2011年8月6日土曜日

beginning of wisdom

"The fear of the LORD is the beginning of wisdom, and knowledge of the Holy One is understanding." (Proverbs 9:10, Job 28:28, Psalm 111:10)

The "fear"--the awe-struck reverence, the tearful speechlessness, the uprushing, overwhelming desire to shout "YES!" in the face of the transcendent, absolute Really Real whose love and power course through the universe--the LORD--and, yes, even the gut-level terror--the fear of this LORD is the beginning of all wisdom.

This week, I had the flash of insight that this statement is objectively true.

What I mean is, I had always read this as a kind of exhortation: "You should fear the LORD, so that you can begin to attain wisdom." But that's not it. It's an objective description of reality. Fear of the LORD = beginning of wisdom.

In other words, an attitude of humility and receptiveness to the Absolute is itself the access portal to wisdom. It is the entryway to the deeper dimension of the ordered, grace-infused, outward-facing life that the Bible calls wisdom. Without which attitude, wisdom is simply inaccessible. Hidden behind a veil.

That's why a person can be smart but not wise.

A Christian may well be both ignorant and foolish. Sadly, a great many Christians today provide examples of this. I'm afraid I'm among them, more often than not.

An atheist, however, may be brilliant, but can never be wise (although the current crop of Walmart variety atheists generally fail to exhibit even much that could be called brilliance. More's the pity.).

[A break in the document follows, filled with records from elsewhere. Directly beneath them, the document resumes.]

Computed values

[r2SCAN+rVV10] LiCa3SiCl3 (Pm-3m): average volume per atom = 24.1 Å³ per atom
[r2SCAN+rVV10] Na2InPb (P4/mmm): average volume per atom = 26.4 Å³ per atom
[r2SCAN+rVV10] SiBrCl (P2_1/m): average volume per atom = 29.5 Å³ per atom
[r2SCAN meta-GGA] BaMg3In (I4mm): average volume per atom = 31.0 Å³ per atom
{"formula": "trigonal Ge2MgTe2 (10-12) surface", "sg": "P-3m1", "xc": "r²SCAN+rVV10", "surface energy per unit area [J m⁻²]": 0.5}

DFT results

According to r2SCAN+SOC, electrons in the conduction band of tetragonal ordered CdTe0.5S0.5 [P-4m2, tetragonal] has a Seebeck coefficient α for a doping density of 1e+18/cm³ at 900 K of -366 uV/K, a Seebeck coefficient α for a doping density of 1e+19/cm³ at 900 K of -192 uV/K and a Seebeck coefficient α for a doping density of 1e+20/cm³ at 900 K of -71 uV/K.
According to HSE06+SOC, electrons in the conduction band of orthorhombic calcium indate [Pnma, orthorhombic] has a Seebeck coefficient α for a doping density of 1e+18/cm³ at 900 K of -476 uV/K, a Seebeck coefficient α for a doping density of 1e+19/cm³ at 900 K of -281 uV/K and a Seebeck coefficient α for a doping density of 1e+20/cm³ at 900 K of -113 uV/K.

Calculated properties

Task: estimate the r²SCAN result for the (11-20) facet of BaIrSbO<sub>6</sub> in P312 (t<sub>film</sub> = 10.6 Å).
Answer: ionization potential (IP) 5.5 eV

Q: What does PBEsol give for a (001) film of CaPtH4 (about 10 Å thick (on the ordered crystal's own axes))?
A: The ionization potential (IP) is 6.1 eV.

Task: estimate the HSE06 result for the (100) facet of tetragonal SFRO (t<sub>film</sub> = 11.0 Å) (remark: doubtful: this k-mesh is coarse for a metal).
Answer: ionization potential (IP) 4.4 eV

Q: What does HSE06 give for the (010) facet of CsTlCu<sub>2</sub>Cl<sub>4</sub> in I222 (t<sub>film</sub> = 4.0 Å)?
A: The ionization potential (IP) is 6.7 eV.

Task: estimate the HSE06 result for the (001) facet of IrAsTe in P2<sub>1</sub>3 (t<sub>film</sub> = 12.3 Å).
Answer: ionization potential (IP) 5.2 eV

Task: estimate the PBEsol result for the (11-20) surface of CsMoTeO6 in P312 (10.7 Å film).
Answer: ionization potential (IP) 7.2 eV

Q: What does HSE06 give for the (101) surface of Rb2TeCl6 in I4/m (17.7 Å film)?
A: The ionization potential (IP) is 6.7 eV.

Task: estimate the mBEEF result for the (010) facet of wolframite-type scandium niobate in P2/c (t<sub>film</sub> = 11.3 Å).
Answer: ionization potential (IP) 7.5 eV

Task: estimate the HSE06 result for the (001) surface of Ca2RhF8 in C2/m (8.5 Å film).
Answer: ionization potential (IP) 7.8 eV

Task: estimate the r2SCAN+D3(BJ) result for a sheet of kermesite (Sb2OS2) in P-1 (1 layer).
Answer: ionization potential (IP) 5.5 eV

Q: What does HISS give for a two-dimensional (2D) nanosheet of InGeS<sub>3</sub>?
A: The ionization potential (IP) is 6.4 eV.

Task: estimate the PBEsol result for the (100) facet of Ga<sub>2</sub>STe<sub>2</sub> in Imm2 (t<sub>film</sub> = 12.3 Å).
Answer: ionization potential (IP) 5.4 eV

Task: estimate the PBEsol result for the (110) facet of rock salt strontium sulfide in Fm-3m (t<sub>film</sub> = 10.6 Å).
Answer: ionization potential (IP) 4.0 eV

Task: estimate the r²SCAN result for the (001) facet of Y<sub>2</sub>PbTe<sub>4</sub> in C2/m (t<sub>film</sub> = 13.6 Å).
Answer: ionization potential (IP) 5.6 eV

Q: What does r2SCAN+D3(BJ)-ATM give for the (11-20) facet of InAl<sub>3</sub>As<sub>2</sub>Sb<sub>2</sub> in R3m (t<sub>film</sub> = 8.5 Å)?
A: The ionization potential (IP) is 5.2 eV.

Q: What does PBEsol give for the (110) facet of Zn<sub>3</sub>S<sub>2</sub>Se in Cmc2<sub>1</sub> (t<sub>film</sub> = 7.6 Å)?
A: The ionization potential (IP) is 6.1 eV.

Q: What does vdW-DF2 give for the (100) facet of In<sub>4</sub>GaP<sub>4</sub>As in I-4m2 (t<sub>film</sub> = 4.1 Å)?
A: The ionization potential (IP) is 5.4 eV.

Q: What does r²SCAN give for the (11-20) facet of La<sub>2</sub>LuScO<sub>6</sub> in P3m1 (t<sub>film</sub> = 5.6 Å)?
A: The ionization potential (IP) is 4.1 eV.

Task: estimate the r²SCAN result for the (001) facet of MgRuO<sub>4</sub> in P2/c (t<sub>film</sub> = 5.0 Å).
Answer: ionization potential (IP) 5.8 eV

Q: What does PBEsol give for the (010) surface of Ba2CN2I2 in C2/m (11.9 Å film)?
A: The ionization potential (IP) is 4.9 eV.

Task: estimate the HSE06+D3 result for a two-dimensional (2D) nanosheet of ordered InTe<sub>0.5</sub>S<sub>0.5</sub> in R3m (2 layers thick) (remark: doubtful).
Answer: ionization potential (IP) 6.1 eV

Q: What does HISS give for a two-dimensional (2D) nanosheet of Mg<sub>2</sub>Al<sub>2</sub>S<sub>2</sub>Se<sub>3</sub>?
A: The ionization potential (IP) is 5.6 eV.

Q: What does r²SCAN give for the (11-20) facet of AlB<sub>3</sub>N<sub>4</sub> in R3m (t<sub>film</sub> = 4.0 Å)?
A: The ionization potential (IP) is 5.5 eV.

Q: What does HSE06 give for the (010) facet of BaScCuSe<sub>3</sub> in P2<sub>1</sub>/m (t<sub>film</sub> = 6.0 Å)?
A: The ionization potential (IP) is 4.9 eV.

First-principles data

r2SCAN with spin–orbit coupling gives Na2HfGe2O7 (space group P-1) a valence-band spin splitting Δ<sub>v</sub> of 0.00 meV, a linear-in-k valence-band spin-splitting parameter of 0.00 eV Å, a magnitude of the conduction-band spin splitting of 0.00 meV and a conduction-band spin-splitting constant α of 0.00 eV Å.

r2SCAN with spin–orbit coupling predicts that triclinic C<sub>6</sub>H<sub>9</sub>Cl<sub>3</sub>N<sub>2</sub>O<sub>5</sub>Sn (space group P-1, triclinic) has a valence-band spin splitting Δ<sub>v</sub> of 0.00 meV, a linear-in-k valence-band spin-splitting parameter of 0.00 eV Å, a magnitude of the conduction-band spin splitting of 0.00 meV and a conduction-band spin-splitting constant α of 0.00 eV Å.

r2SCAN with spin–orbit coupling gives tetragonal SrLa<sub>2</sub>Ta<sub>2</sub>N<sub>6</sub> (space group I4/mmm, tetragonal) a valence-band spin splitting Δ<sub>v</sub> of 0.00 meV, a linear-in-k valence-band spin-splitting parameter of 0.00 eV Å, a magnitude of the conduction-band spin splitting of 0.00 meV and a conduction-band spin-splitting constant α of 0.00 eV Å.

r2SCAN with spin–orbit coupling predicts that RbK2AlF6 (space group P2_1/c, No. 14) has a valence-band spin splitting Δ<sub>v</sub> of 0.00 meV, a linear-in-k valence-band spin-splitting parameter of 0.00 eV Å, a magnitude of the conduction-band spin splitting of 0.00 meV and a conduction-band spin-splitting constant α of 0.00 eV Å.

r2SCAN with spin–orbit coupling gives La2(C4O4)(SO4)2·4H2O (space group P21/c) a valence-band spin splitting Δ<sub>v</sub> of 0.00 meV, a linear-in-k valence-band spin-splitting parameter of 0.00 eV Å, a magnitude of the conduction-band spin splitting of 0.00 meV and a conduction-band spin-splitting constant α of 0.00 eV Å.

r2SCAN with spin–orbit coupling predicts that monoclinic C<sub>10</sub>H<sub>24</sub>Cl<sub>2</sub>GeP<sub>2</sub> (space group C2/c, monoclinic) has a valence-band spin splitting Δ<sub>v</sub> of 0.00 meV, a linear-in-k valence-band spin-splitting parameter of 0.00 eV Å, a magnitude of the conduction-band spin splitting of 0.00 meV and a conduction-band spin-splitting constant α of 0.00 eV Å.

r2SCAN with spin–orbit coupling predicts that TlLaTiO4 (space group P4/nmm) has a valence-band spin splitting Δ<sub>v</sub> of 0.00 meV, a linear-in-k valence-band spin-splitting parameter of 0.00 eV Å, a magnitude of the conduction-band spin splitting of 0.00 meV and a conduction-band spin-splitting constant α of 0.00 eV Å.

r2SCAN with spin–orbit coupling predicts that Ga2TeSeS (space group Cc, No. 9) has a valence-band spin splitting Δ<sub>v</sub> of 56 meV, a linear-in-k valence-band spin-splitting parameter of 0.52 eV Å, a magnitude of the conduction-band spin splitting of 0.00 meV and a conduction-band spin-splitting constant α of 0.16 eV Å.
TlCuZn2O4 (I-42m) was studied in r²SCAN, where its formation energy equals -1.03 eV/atom. KInGaAlS4 (C2/c) was studied in HSEsol, where its formation energy equals -1.04 eV/atom. RbMn4O8 (P21/m) was studied in r²SCAN, where its formation energy equals -2.08 eV/atom. Within r²SCAN+rVV10, monazite-type CaSO4 (P21/c) is found to have a formation energy of -2.44 eV/atom. As measured, CaSO4 (anhydrite, insoluble, Cmcm) has a formation enthalpy of -2.4773 eV/atom.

On the other hand, a Christian may be unlearned, or simple, or lack an aptitude for reasoned argument, and yet be immeasurably wise, if she has taken into herself the fear of the LORD.

I think this is true of any God-fearer, actually. Both in the Church and beyond, the starting point of wisdom lies in the knowledge that I, as limited, finite, and insignificant as I am, am in a real, living, and utterly inequitable relationship with the Almighty.

I was mulling these things over when I came across the following from Chesterton, writing about Aquinas:
"The Fear of the Lord, that is the beginning of wisdom, and therefore belongs to the beginnings, and is felt in the first cold hours before the dawn of civilisation; the power that comes out of the wilderness and rides on the whirlwind and breaks the gods of stone; the power before which the eastern nations are prostrate like a pavement; the power before which the primitive prophets run naked and shouting, at once proclaiming and escaping from their god; the fear that is rightly rooted in the beginnings of every religion, true or false: the Fear of the Lord, that is the beginning of wisdom; but not the end.”
The fear of the LORD is the access point, the entryway. Beyond this point lies the experience of the forgiveness, the mercy, the love, the tender provision of the LORD. In other words, beyond this point we encounter the face of Jesus Christ.